As well as being a distinctive and innovative musician himself, he has worked with a number of important musicians at key points.
In 1957, he played with Don Cherry and Ornette Coleman in California.
In the early 1960s he was part of the Jimmy Giuffre 3, a drummerless clarinet, piano and bass trio with bassist Steve Swallow. The quiet understatement of this music makes it possible to overlook its degree of innovation. As well as a repertoire introducing compositions by Carla Bley, the group's music moved towards free improvisation based on close empathy.
In 1964 Bley was instrumental in the formation of the Jazz Composers Guild - a co-operative organisation which brought together many of the most radical musicians in New York.

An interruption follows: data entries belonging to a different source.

Si 5.629 3.25 5
Si -3.753 6.5 5
Si 0 6.5 5
Si 3.753 6.5 5
Co 0 2.167 5.766
Co 3.753 2.167 5.766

Bley had long been interested in expanding the palette of his music using unconventional sounds (such as playing directly on the piano-strings). It was therefore consistent that he took an interest in new electronic possibilities appearing in the late 1960s. He pioneered the use of Moog synthesizers, performing with them before a live audience for the first time.
This led into a period of the Bley-Peacock Synthesizer Show, a group where he worked with songwriter Annette Peacock on bass and vocals.
Subsequently Bley returned to a predominant focus on the piano itself.
During the 1970s, Bley, in partnership with videographer Carol Goss, was responsible for an important multi-media initiative, Improvising Artists Inc which issued important LPs and videos documenting the early group with Ornette Coleman, solo piano recordings by Sun Ra and other works of free jazz.
Bley and Goss are credited in a Billboard Magazine cover story with the first "music video" as a result of the recorded and live performance collaborations they produced with jazz musicians and video artists.
Bley was featured in the 1981 documentary film Imagine the Sound, in which he performs and discusses the history of his music.
Bley was an important influence on Keith Jarrett.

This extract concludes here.